I don’t think I am all that on the mic but I sure act like I do.

I have not had a serious writing class in my life but I sure talk like if I did.

I am my own personal PR machine and it works. You believe that you are a certain persona and act accordingly as the world accommodates itself to this image. As such, new poets are viewing me with a similar reverence as I have to my mentors. I am not going to name them but I know who they are and I make it a point to treat them with the same respect and compassion that has been accorded to me. This shit sounds really sanctimonious but I really believe it.

No one had to befriend me at Bar13. I was quite happy hanging out by myself in the back. In fact, the ability to enjoy poetry on my own was one of the things that automatically endeared me to this new world. I was loving listening to poetry all by myself. Same with going on the mic, it was a wonderful self-indulgent moment. Then someone noticed me on the mic and went out of their way to encourage me. Compliments and critiques followed. Some acknowledgement in print. Reprinting of a poem. Being asked to feature.
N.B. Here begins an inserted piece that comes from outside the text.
0.3008, 0.7423], ["O", 0.1098, 0.5974, 0.683], ["O", 0.1222, 0.6029, 0.8205], ["Si", 0.2958, 0.9775, 0.82], ["O", 0.8533, 0.1416, 0.6426], ["O", 0.6277, 0.3032, 0.6456], ["Si", 0.723, 0.4727, 0.9347], ["O", 0.8463, 0.0506, 0.6969], ["O", 0.3214, 0.1853, 0.6434], ["Sr", 0.9138, 0.1211, 0.925], ["O", 0.8332, 0.691, 0.6433], ["O", 0.8346, 0.4477, 0.6916], ["O", 0.6559, 0.9466, 0.8295], ["O", 0.6005, 0.4356, 0.9118], ["O", 0.1632, 0.6658, 0.7668], ["O", 0.1354, 0.9408, 0.8065], ["Si", 0.7488, 0.8947, 0.7094], ["Si", 0.5495, 0.5412, 0.7977], ["O", 0.3467, 0.1822, 0.9648], ["Si", 0.7217, 0.8238, 0.8868], ["Si", 0.242, 0.7188, 0.6645], ["Si", 0.8402, 0.1647, 0.6758], ["O", 0.6671, 0.1709, 0.9148], ["O", 0.2216, 0.5599, 0.8686], ["Si", 0.2437, 0.2019, 0.9442], ["O", 0.9628, 0.9359, 0.9603], ["O", 0.642, 0.6952, 0.9103], ["Si", 0.768, 0.403, 0.7238], ["O", 0.7887, 0.8893, 0.7428], ["O", 0.6992, 0.8349, 0.6424], ["Sr", 0.6341, 0.2913, 0.8309], ["O", 0.2533, 0.5083, 0.9232], ["O", 0.887, 0.1397, 0.7642], ["O", 0.1618, 0.056, 0.9245], ["O", 0.0674, 0.4904, 0.9625], ["Si", 0.8367, 0.6149, 0.7692], ["O", 0.6015, 0.3559, 0.7201], ["O", 0.576, 0.0902, 0.8596], ["Si", 0.9928, 0.2423, 0.8583], ["Si", 0.0642, 0.9027, 0.9404], ["Sr", 0.1944, 0.9892, 0.6801], ["Si", 0.8844, 0.9946, 0.7681], ["Si", 0.4465, 0.3667, 0.8954], ["O", 0.0119, 0.6175, 0.8712], ["Si", 0.4399, 0.2542, 0.7087], ["O", 0.3519, 0.6017, 0.7205], ["O", 0.8009, 0.18, 0.9632], ["O", 0.2091, 0.9133, 0.7537], ["Sr", 0.2509, 0.3837, 0.742], ["O", 0.4946, 0.0201, 0.6433], ["O", 0.4867, 0.4748, 0.6402], ["Si", 0.6341, 0.6739, 0.9453], ["O", 0.2084, 0.3422, 0.6458], ["O", 0.9878, 0.9637, 0.6465], ["O", 0.7453, 0.7891, 0.8522], ["O", 0.3341, 0.3178, 0.9212], ["Si", 0.8567, 0.2649, 0.7725], ["O", 0.7501,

All of this has turned me into a better writer, performer and ultimately—person.

And it all could have, just as easily, never happened and I could still be in the back of the room writing insipid verse and performing it with an unsure voice.

This is not the journal entry I thought I was going to write.

This is an acknowledgement to Guy, Lynne, Roger, Fish, Seve, George, Ray, Sabrina, DSL, Franklin, Berzin, Vixi, Ed, Omar, e(g), Marty, Yolanda, Ebony, Felice, Elana, Bob, Chance… damn, it’s a lot of people and all their contributions are so different and so key.

Some of these names are here because they have kept pushing me all the time.

Some of these people may not even know why there names are here.

All of them dropped something into my poetic hat and it has all come back to em.

Soon, I am going to start a new reading series and there will be a whole new group of people coming to the mic. They will find a voice that they didn’t know they had and I am going to be a part of that and I am going to take the responsibility very seriously.